:: Task statement ::
Stopping at the line that holds "- monoclinic HfO2", repeat the lines below exactly, starting from the very first and including that final line.

:: Provided entries ::
- trigonal Ga2NP (space group No. 156): DFT (PBE) a-axis length 3.561 Å, unit-cell parameter c 11.73 Å, ρ_calc 4.756 g/cc, mean nearest-neighbour (NN) spacing 2.104 Å
- orthorhombic HfGeSi2O8 (space group No. 44), pressurized to 5 GPa: DFT (PBEsol) a-axis length 6.118 Å, lattice constant b 6.342 Å, unit-cell parameter c 5.786 Å, ρ_calc 6.439 g/cc, mean nearest-neighbour (NN) spacing 1.804 Å, d_min(Hf–first shell) 2.006 Å
- SnGe6Pb (space group P3m1): DFT-LDA a-axis length 4.143 Å, unit-cell parameter c 13.73 Å, ρ_calc 6.196 g/cc, mean nearest-neighbour (NN) spacing 2.508 Å, d_min(Sn–first shell) 2.574 Å, longest Sn bond length in the first coordination shell 2.642 Å
- β-Sn3N4 (space group P63/m): DFT (PBE) a-axis length 8.941 Å, unit-cell parameter c 3.471 Å, ρ_calc 5.696 g/cc, mean nearest-neighbour (NN) spacing 2.052 Å, d_min(N–first shell) 2.049 Å, longest N bond length in the first coordination shell 2.078 Å [lab value: Sn3N4 (γ, spinel, Fd-3m): density 7.42 g/cm³]
- monoclinic Sc5InN6 (space group No. 10), uniaxial [010] strain of +2%: DFT (PBE) a-axis length 5.549 Å, lattice constant b 3.287 Å, unit-cell parameter c 7.849 Å, ρ_calc 4.913 g/cc, mean nearest-neighbour (NN) spacing 2.246 Å, d_min(N–first shell) 2.208 Å
- HfPtSSe3, two-dimensional structure: r2SCAN meta-GGA a-axis length 3.691 Å, lattice constant b 12.23 Å, mean nearest-neighbour (NN) spacing 2.515 Å, thickness excluding van der Waals radii 3.418 Å
- monoclinic HfO2 (space group P21/c), -1% biaxial strain in the (001) plane: DFT (PBE) a-axis length 5.089 Å, lattice constant b 5.138 Å, unit-cell parameter c 5.369 Å, ρ_calc 10.09 g/cc, mean nearest-neighbour (NN) spacing 2.065 Å, d_min(Hf–first shell) 2.029 Å [lab value: HfO2 (P21/c): a = 5.116, b = 5.172, c = 5.295 Å (on the paper's own axes); unstrained HfO2 (monoclinic, P21/c): density 10050 kg/m³]
- hexagonal ordered YIn0.5Ga0.5Se3 (space group No. 187), pressurized to 2 GPa: DFT (PBEsol) a-axis length 4.369 Å, unit-cell parameter c 15.79 Å, ρ_calc 5.320 g/cc, mean nearest-neighbour (NN) spacing 2.621 Å, d_min(Ga–first shell) 2.507 Å, longest Ga bond length in the first coordination shell 2.522 Å
- ZnCdGeSiO6 (space group R3): r2SCAN meta-GGA a-axis length 4.953 Å, unit-cell parameter c 14.42 Å, ρ_calc 6.091 g/cc, mean nearest-neighbour (NN) spacing 1.866 Å, d_min(Ge–first shell) 1.855 Å, longest Ge bond length in the first coordination shell 1.960 Å
- orthorhombic lead selenide (space group No. 63), uniaxial [100] strain of +2.4%: rev-vdW-DF2 a-axis length 4.385 Å, lattice constant b 12.01 Å, unit-cell parameter c 4.407 Å, ρ_calc 8.193 g/cc, mean nearest-neighbour (NN) spacing 2.836 Å, d_min(Pb–first shell) 2.836 Å [lab value: unstrained PbSe (Fm-3m): density 8.15 g/cm³ (300 K)]
- rhombohedral SrSnHfZrO6 (space group No. 160), biaxial ε∥ = -0.5%, (0001) plane: DFT (PBE) a-axis length 5.861 Å, unit-cell parameter c 14.70 Å, ρ_calc 6.516 g/cc, mean nearest-neighbour (NN) spacing 2.126 Å, d_min(Hf–first shell) 2.002 Å, longest Hf bond length in the first coordination shell 2.194 Å
- hexagonal MoSeTe (space group No. 187): rev-vdW-DF2 a-axis length 3.416 Å, unit-cell parameter c 13.55 Å, ρ_calc 7.336 g/cc, mean nearest-neighbour (NN) spacing 2.639 Å
- ScAlGa2N4 (space group R3m), -0.8% biaxial strain in the (0001) plane: DFT (PBE) a-axis length 3.019 Å, unit-cell parameter c 29.66 Å, ρ_calc 5.689 g/cc, mean nearest-neighbour (NN) spacing 2.117 Å, d_min(Al–first shell) 2.081 Å, longest Al bond length in the first coordination shell 2.084 Å
- orthorhombic Pb3WO5BrCl (space group No. 63), biaxial ε∥ = -3%, (010) plane: r2SCAN meta-GGA a-axis length 5.481 Å, lattice constant b 13.92 Å, unit-cell parameter c 10.86 Å, ρ_calc 8.024 g/cc, mean nearest-neighbour (NN) spacing 2.228 Å, d_min(Br–first shell) 3.065 Å
- orthorhombic ordered Hf0.25Zr0.75O2 (space group No. 38), biaxial ε∥ = -1.5%, (001) plane: DFT (PBE) a-axis length 3.561 Å, lattice constant b 7.118 Å, unit-cell parameter c 10.61 Å, ρ_calc 7.166 g/cc, mean nearest-neighbour (NN) spacing 2.059 Å, d_min(Hf–first shell) 2.049 Å
- tetragonal bismuth vanadate (space group No. 115), pressurized to 10 GPa: DFT (PBE) a-axis length 3.425 Å, ρ_calc 7.901 g/cc, mean nearest-neighbour (NN) spacing 2.038 Å, d_min(Bi–first shell) 2.194 Å, longest Bi bond length in the first coordination shell 2.194 Å, volume strain εV -8.130 % [lab value: BiVO4 (pucherite, Pbcn) at ambient pressure: density 6.69 g/cm³]
- monoclinic Ni3GeO4 (space group No. 8), uniaxial [001] strain of -1%: rev-vdW-DF2 a-axis length 4.254 Å, lattice constant b 4.163 Å, unit-cell parameter c 9.071 Å, ρ_calc 6.623 g/cc, mean nearest-neighbour (NN) spacing 1.987 Å, d_min(O–first shell) 1.949 Å
- monoclinic ordered SnS1.5Te0.5 (space group No. 5), pressurized to 1.5 GPa: r2SCAN meta-GGA a-axis length 11.83 Å, lattice constant b 5.659 Å, unit-cell parameter c 5.790 Å, ρ_calc 4.386 g/cc, mean nearest-neighbour (NN) spacing 2.466 Å, d_min(S–first shell) 2.414 Å
- trigonal Y2CdSe4 (space group No. 156), pressurized to 0.5 GPa: DFT (PBEsol) a-axis length 4.649 Å, unit-cell parameter c 12.09 Å, ρ_calc 4.447 g/cc, mean nearest-neighbour (NN) spacing 2.629 Å, d_min(Se–first shell) 2.481 Å, longest Se bond length in the first coordination shell 2.886 Å
- NiAs-type PtSb, biaxial ε∥ = -1%, (11-20) plane: DFT (PBE) a-axis length 4.208 Å, unit-cell parameter c 5.482 Å, ρ_calc 12.39 g/cc, mean nearest-neighbour (NN) spacing 2.767 Å, d_min(Sb–first shell) 2.792 Å, longest Sb bond length in the first coordination shell 2.805 Å [lab value: unstrained PtSb (NiAs type, P63/mmc): a = 4.138, c = 5.471 Å]
- monoclinic BaNi2As2 (space group No. 12), biaxial ε∥ = +1.2%, (001) plane: DFT (PBEsol) a-axis length 12.24 Å, lattice constant b 4.162 Å, unit-cell parameter c 4.104 Å, ρ_calc 6.815 g/cc, mean nearest-neighbour (NN) spacing 2.531 Å, d_min(Ba–first shell) 3.388 Å
- hexagonal ZrSiC2 (space group No. 186): DFT (PBE) a-axis length 3.314 Å, unit-cell parameter c 11.31 Å, ρ_calc 4.425 g/cc, mean nearest-neighbour (NN) spacing 1.984 Å
- tetragonal yttrium nickel borocarbide (space group No. 139): DFT (PBEsol) a-axis length 3.506 Å, unit-cell parameter c 10.30 Å, ρ_calc 6.290 g/cc, mean nearest-neighbour (NN) spacing 1.847 Å [lab value: a = 3.529, c = 10.538 Å (300 K)]
- trigonal ordered In0.5Al0.5Sb (space group No. 156): r2SCAN meta-GGA a-axis length 4.487 Å, unit-cell parameter c 7.402 Å, ρ_calc 4.958 g/cc, mean nearest-neighbour (NN) spacing 2.719 Å, d_min(Sb–first shell) 2.681 Å, longest Sb bond length in the first coordination shell 2.839 Å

:: Solution to this problem ::
- trigonal Ga2NP (space group No. 156): DFT (PBE) a-axis length 3.561 Å, unit-cell parameter c 11.73 Å, ρ_calc 4.756 g/cc, mean nearest-neighbour (NN) spacing 2.104 Å
- orthorhombic HfGeSi2O8 (space group No. 44), pressurized to 5 GPa: DFT (PBEsol) a-axis length 6.118 Å, lattice constant b 6.342 Å, unit-cell parameter c 5.786 Å, ρ_calc 6.439 g/cc, mean nearest-neighbour (NN) spacing 1.804 Å, d_min(Hf–first shell) 2.006 Å
- SnGe6Pb (space group P3m1): DFT-LDA a-axis length 4.143 Å, unit-cell parameter c 13.73 Å, ρ_calc 6.196 g/cc, mean nearest-neighbour (NN) spacing 2.508 Å, d_min(Sn–first shell) 2.574 Å, longest Sn bond length in the first coordination shell 2.642 Å
- β-Sn3N4 (space group P63/m): DFT (PBE) a-axis length 8.941 Å, unit-cell parameter c 3.471 Å, ρ_calc 5.696 g/cc, mean nearest-neighbour (NN) spacing 2.052 Å, d_min(N–first shell) 2.049 Å, longest N bond length in the first coordination shell 2.078 Å [lab value: Sn3N4 (γ, spinel, Fd-3m): density 7.42 g/cm³]
- monoclinic Sc5InN6 (space group No. 10), uniaxial [010] strain of +2%: DFT (PBE) a-axis length 5.549 Å, lattice constant b 3.287 Å, unit-cell parameter c 7.849 Å, ρ_calc 4.913 g/cc, mean nearest-neighbour (NN) spacing 2.246 Å, d_min(N–first shell) 2.208 Å
- HfPtSSe3, two-dimensional structure: r2SCAN meta-GGA a-axis length 3.691 Å, lattice constant b 12.23 Å, mean nearest-neighbour (NN) spacing 2.515 Å, thickness excluding van der Waals radii 3.418 Å
- monoclinic HfO2 (space group P21/c), -1% biaxial strain in the (001) plane: DFT (PBE) a-axis length 5.089 Å, lattice constant b 5.138 Å, unit-cell parameter c 5.369 Å, ρ_calc 10.09 g/cc, mean nearest-neighbour (NN) spacing 2.065 Å, d_min(Hf–first shell) 2.029 Å [lab value: HfO2 (P21/c): a = 5.116, b = 5.172, c = 5.295 Å (on the paper's own axes); unstrained HfO2 (monoclinic, P21/c): density 10050 kg/m³]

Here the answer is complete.